Teaching old cows new tricks
Automatic milking is an
exciting technological innovation facing the dairy industry in New
Zealand, with the potential to affect farming lifestyles and boost
productivity.
This technology is quite well-established in Europe, where it's fairly
straightforward to train cows to move from an indoors feedlot to a
robotic milking system. However, in New Zealand, with its pasture-based
farming systems, things are not quite so simple. Tania Blackmore,
whose PhD research is examining how best to help cows find their way to
the milking robot, comments that "It's not so easy to ensure that
individual animals flow smoothly from the paddock to the shed and back
to fresh pasture." Automatic milking requires cows to find their
own way to the milking shed, without being driven by humans and often
on their own, without herd-mates to follow. This means they are faced
with learning how to do this, as well as a range of new behaviours
distinctly separate from conventional milking.
This cow is wearing
a transponder (blue box) on its left foreleg, so that its movements
through the automatic milking system can be tracked by computer.
With existing research indicating that cows can perceive the colour yellow, a Waikato University research project
looked at whether cows could learn to approach a yellow stimulus
("sign" as a visual cue to the correct path that they should follow.

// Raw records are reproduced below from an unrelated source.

At the ML-r2SCAN level, melt-quenched amorphous Ti0.34Si0.25Y0.24B0.17O1.795 (remark: a learned potential made the glass) shows a static dielectric constant of 13.
At the ML-r2SCAN+rVV10 level, the (001) surface of NiAu2As2 [P-1] shows a work function of 4.9 eV.
According to ML-r2SCAN, the (1 0 -1) surface of triclinic Ti2K6SiF18 [#2] (from the bulk band edges) has an ionization energy of 7.4 eV.
At the ML-r2SCAN level, hexagonal potassium hexatitanate [#173] shows a hole mass of 7 m_e.
At the ML-r2SCAN level, orthorhombic GaCaSiN3 [#60] shows an electron effective mass of 0.5 electron masses.
At the ML-r2SCAN level, tetragonal terbium neodymium germanide (Tb2NdGe2) [#127] shows a phonon-limited resistivity at 300 K of 92 μΩ cm.
At the ML-DD-RSH-CAM level, Vac(C) in orthorhombic cesium selenocyanate [#62] (remark: further charges may be stable) shows a transition level above valence band (+1/0) of 1.6 eV.
According to ML-r2SCAN+rVV10, melt-quenched amorphous Nb0.44Te0.56 (remark: a learned potential made the glass) has a density of 6.2 g/cm³.
At the ML-r2SCAN+rVV10 level, monoclinic TiCs2Br4Cl2 [#12] shows a hole mass of 1.6 m_e.
At the ML-r2SCAN level, rhombohedral hafnium zirconium mercury carbide (Hf3Zr2Hg4C4) [#166] shows a predicted band gap of 0.0 eV.
At the ML-r2SCAN with hybrid band edges level, the a-Sm2O3/InGaAs2 interface (remark: a learned potential made the glass; this method failed a lab check; 4f levels left out) shows an electron barrier of 2.3 eV.
At the ML-r2SCAN level, the (110) surface of K2DyReO6 [Fm-3m] shows a surface energy of 1.1 J/m².
At the ML-HSE06 level, monoclinic silver zinc actinium oxide (AgZn2AcO4) [#12] shows a predicted band gap of 2.8 eV.
According to ML-r2SCAN, cubic cesium hexafluorosilicate [#225] (remark: without LO-TO splitting) has a highest zone-center phonon of 723 cm⁻¹.
At the ML-r2SCAN+rVV10 level, CuSe2(101)/Cu(100), fit 2 (remark: this method failed a lab check) shows a work of separation of 1.9 J/m².
According to an ML model of a dielectric-dependent hybrid with spin–orbit coupling, the LaScO3/SrSn0.5Ge0.5O3 heterojunction on a (001) La0.5Y0.5Al0.5Lu0.5O3 substrate (remark: this method failed a lab check) has an electron barrier from the first layer into the second of -3.1 eV.
According to ML-r2SCAN, the Ni2Ge/diamond(001) interface has an interface energy of 3.9 J/m².
At the ML-r2SCAN level, the a-SiO2/a-HfO2 interface with Dy–Y oxide interlayer (cation ratio 50:50) (remark: a learned potential made the glass; this method failed a lab check; the HfO2 is largely crystalline) shows a threshold shift of -0.39 V.
At the ML-r2SCAN+rVV10 level, Ba5Sb4(100)/rhombohedral Al2O3(0001) (remark: this method failed a lab check) shows a work of separation of 1.3 J/m².
According to ML-r2SCAN+rVV10, melt-quenched amorphous Zn0.35Ga0.24In0.23Sn0.18O1.415 (remark: a learned potential made the glass) has a density of 6.1 g/cm³.
At the ML-r2SCAN+rVV10 with HSE06 band edges level, NbIr(110) on top of Pb2ZrTiO6(110) [perovskite (100)] (remark: this method failed a lab check) shows an electron barrier of 0.6 eV.
At the ML-r2SCAN+rVV10 level, melt-quenched amorphous Sr0.47C0.1N0.38Cl0.05 (density 2.353 g/cm³) (remark: a learned potential made the glass) shows a formation energy of -1.0 eV/atom.
According to ML-r2SCAN, monoclinic Pt2Sn9In12LaBa6 [#8] has a formation energy of -0.6 eV per atom.
At the ML-r2SCAN+rVV10 level, a single scandium impurity atom in rhombohedral bismuth [#166] shows a heat of solution from its element of -0.1 eV.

Firstly, cows learned to distinguish between yellow and grey signs,
learning to approach only the yellow stimulus. Why? Because it
was associated with a food reward (an example of operant conditioning).

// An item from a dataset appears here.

Output of a DFT surrogate (not first-principles results)

Calculations on Sb4PSe7 in #164 with ML-DFT-r2SCAN yield an energy of formation of -0.14 eV/atom.

With ML-DFT-r2SCAN, we obtain for CaPd2S3 in #5 an electronic permittivity of 10.7.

# Approximate values from a learned model for real and hypothetical materials

When Cs4CdSb2 in R-3m (300 K) is calculated with ML-r2SCAN+rVV10, the heat capacity weighted anharmonic linewidth percent of frequency is 4.76. We ran ML-r²SCAN on ZrAl2GaFe2Ni4 in P-1 and found that its estimated band gap with spin-orbit coupling is 0.01 eV. When Mg4Zr6CuNi in Pm is calculated with ML-r²SCAN, the interband ε2 (1.25 eV) is 35.1. We ran ML-r²SCAN on NbV3Ru4 in P4/mmm and found that its volume is 14.0 Å³ per atom.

A cow learns to associate the yellow sign with a food reward.
Cows then successfully
learned to follow the yellow sign when it was randomly located in
simple mazes. Finally, cows used the yellow sign to learn the correct
path in a series of more complex mazes, involving multiple turns and
the sort of one-way gates that the animals would have to push through
on an automated farm. What's more, once they'd learned the visual cue,
the cows were able to generalise that learning to a quite different
maze layout.
A cow uses yellow signs to help her to navigate through a maze.
The researchers found that
the yellow signs could indeed be used as a visual cue, and that cows
could successfully solve mazes when yellow signs were provided - but
had difficulty with this task when the signs were removed. The training
was successful, showing the potential for cows to learn to follow signs
that would make it easier for them to find their way to the milking
shed.
Interestingly, while heifers learned faster, older cows remembered what
they'd learned for longer. So you can teach old cows new tricks. But
this project involved intensive training - up to 30 days for each cow,
with 50 trials a day. This really would be impractical on a working
farm. But there are ways to apply this knowledge. Tania suggests that
one option would be to put signs on gates that can be opened: once cows
have gone through them a few times they would learn that it's not
possible to push through gates that don't have signs on them.